* [Requirement]
Would you please set down the lines of the data from the one containing "Li interstitial, under" to the final line, exactly and only those?

::: Supplied data :::

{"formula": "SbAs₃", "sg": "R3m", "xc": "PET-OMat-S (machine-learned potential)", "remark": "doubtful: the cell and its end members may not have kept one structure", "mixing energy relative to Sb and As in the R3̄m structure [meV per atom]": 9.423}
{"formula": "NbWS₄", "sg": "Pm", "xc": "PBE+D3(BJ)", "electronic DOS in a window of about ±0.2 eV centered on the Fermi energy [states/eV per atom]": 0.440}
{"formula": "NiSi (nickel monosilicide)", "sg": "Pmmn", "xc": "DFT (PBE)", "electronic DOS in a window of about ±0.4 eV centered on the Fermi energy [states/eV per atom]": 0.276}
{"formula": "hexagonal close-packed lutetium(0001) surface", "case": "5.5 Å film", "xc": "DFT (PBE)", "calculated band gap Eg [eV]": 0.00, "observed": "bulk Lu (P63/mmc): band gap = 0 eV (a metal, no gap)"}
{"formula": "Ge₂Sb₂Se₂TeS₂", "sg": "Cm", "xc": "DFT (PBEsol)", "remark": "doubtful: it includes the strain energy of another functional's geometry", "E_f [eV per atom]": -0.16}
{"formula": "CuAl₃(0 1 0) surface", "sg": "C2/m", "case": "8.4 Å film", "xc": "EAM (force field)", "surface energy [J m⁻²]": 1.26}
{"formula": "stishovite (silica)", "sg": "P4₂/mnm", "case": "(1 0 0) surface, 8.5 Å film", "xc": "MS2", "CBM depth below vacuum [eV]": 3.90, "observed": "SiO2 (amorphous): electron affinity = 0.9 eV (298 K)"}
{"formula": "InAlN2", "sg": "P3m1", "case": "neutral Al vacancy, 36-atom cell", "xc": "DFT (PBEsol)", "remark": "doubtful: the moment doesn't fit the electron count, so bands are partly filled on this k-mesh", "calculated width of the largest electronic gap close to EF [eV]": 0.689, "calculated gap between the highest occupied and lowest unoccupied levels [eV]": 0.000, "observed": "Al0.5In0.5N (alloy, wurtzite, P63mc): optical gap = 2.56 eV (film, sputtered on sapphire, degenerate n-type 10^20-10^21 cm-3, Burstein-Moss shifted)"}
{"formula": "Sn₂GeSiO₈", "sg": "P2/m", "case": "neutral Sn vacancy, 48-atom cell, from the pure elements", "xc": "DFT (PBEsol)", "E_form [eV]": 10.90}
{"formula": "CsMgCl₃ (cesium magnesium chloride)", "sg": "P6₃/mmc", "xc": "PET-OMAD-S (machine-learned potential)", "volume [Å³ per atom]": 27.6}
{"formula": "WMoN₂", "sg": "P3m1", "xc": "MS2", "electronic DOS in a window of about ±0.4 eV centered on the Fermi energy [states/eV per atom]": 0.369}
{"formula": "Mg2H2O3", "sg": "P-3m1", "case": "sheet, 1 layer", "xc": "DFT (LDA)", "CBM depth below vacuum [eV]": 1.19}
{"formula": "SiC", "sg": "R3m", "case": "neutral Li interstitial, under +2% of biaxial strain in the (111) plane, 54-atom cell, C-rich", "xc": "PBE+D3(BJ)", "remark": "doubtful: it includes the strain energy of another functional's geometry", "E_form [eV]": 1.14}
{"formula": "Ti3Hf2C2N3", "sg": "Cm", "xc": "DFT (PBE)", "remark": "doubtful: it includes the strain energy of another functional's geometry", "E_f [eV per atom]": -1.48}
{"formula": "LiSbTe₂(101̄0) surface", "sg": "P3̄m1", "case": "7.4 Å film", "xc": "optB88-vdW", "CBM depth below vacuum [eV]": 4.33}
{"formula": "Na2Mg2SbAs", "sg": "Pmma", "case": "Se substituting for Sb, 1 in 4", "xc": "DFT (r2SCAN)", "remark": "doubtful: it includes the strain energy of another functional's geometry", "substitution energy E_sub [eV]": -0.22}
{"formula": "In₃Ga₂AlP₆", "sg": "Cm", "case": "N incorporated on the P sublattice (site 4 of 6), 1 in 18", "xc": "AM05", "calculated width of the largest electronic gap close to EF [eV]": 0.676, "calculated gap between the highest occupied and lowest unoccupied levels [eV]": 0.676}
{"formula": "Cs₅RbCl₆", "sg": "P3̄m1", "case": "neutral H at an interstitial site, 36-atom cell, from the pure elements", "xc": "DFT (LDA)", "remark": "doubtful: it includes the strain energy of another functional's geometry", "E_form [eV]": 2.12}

:::

* [Answer]
{"formula": "SiC", "sg": "R3m", "case": "neutral Li interstitial, under +2% of biaxial strain in the (111) plane, 54-atom cell, C-rich", "xc": "PBE+D3(BJ)", "remark": "doubtful: it includes the strain energy of another functional's geometry", "E_form [eV]": 1.14}
{"formula": "Ti3Hf2C2N3", "sg": "Cm", "xc": "DFT (PBE)", "remark": "doubtful: it includes the strain energy of another functional's geometry", "E_f [eV per atom]": -1.48}
{"formula": "LiSbTe₂(101̄0) surface", "sg": "P3̄m1", "case": "7.4 Å film", "xc": "optB88-vdW", "CBM depth below vacuum [eV]": 4.33}
{"formula": "Na2Mg2SbAs", "sg": "Pmma", "case": "Se substituting for Sb, 1 in 4", "xc": "DFT (r2SCAN)", "remark": "doubtful: it includes the strain energy of another functional's geometry", "substitution energy E_sub [eV]": -0.22}
{"formula": "In₃Ga₂AlP₆", "sg": "Cm", "case": "N incorporated on the P sublattice (site 4 of 6), 1 in 18", "xc": "AM05", "calculated width of the largest electronic gap close to EF [eV]": 0.676, "calculated gap between the highest occupied and lowest unoccupied levels [eV]": 0.676}
{"formula": "Cs₅RbCl₆", "sg": "P3̄m1", "case": "neutral H at an interstitial site, 36-atom cell, from the pure elements", "xc": "DFT (LDA)", "remark": "doubtful: it includes the strain energy of another functional's geometry", "E_form [eV]": 2.12}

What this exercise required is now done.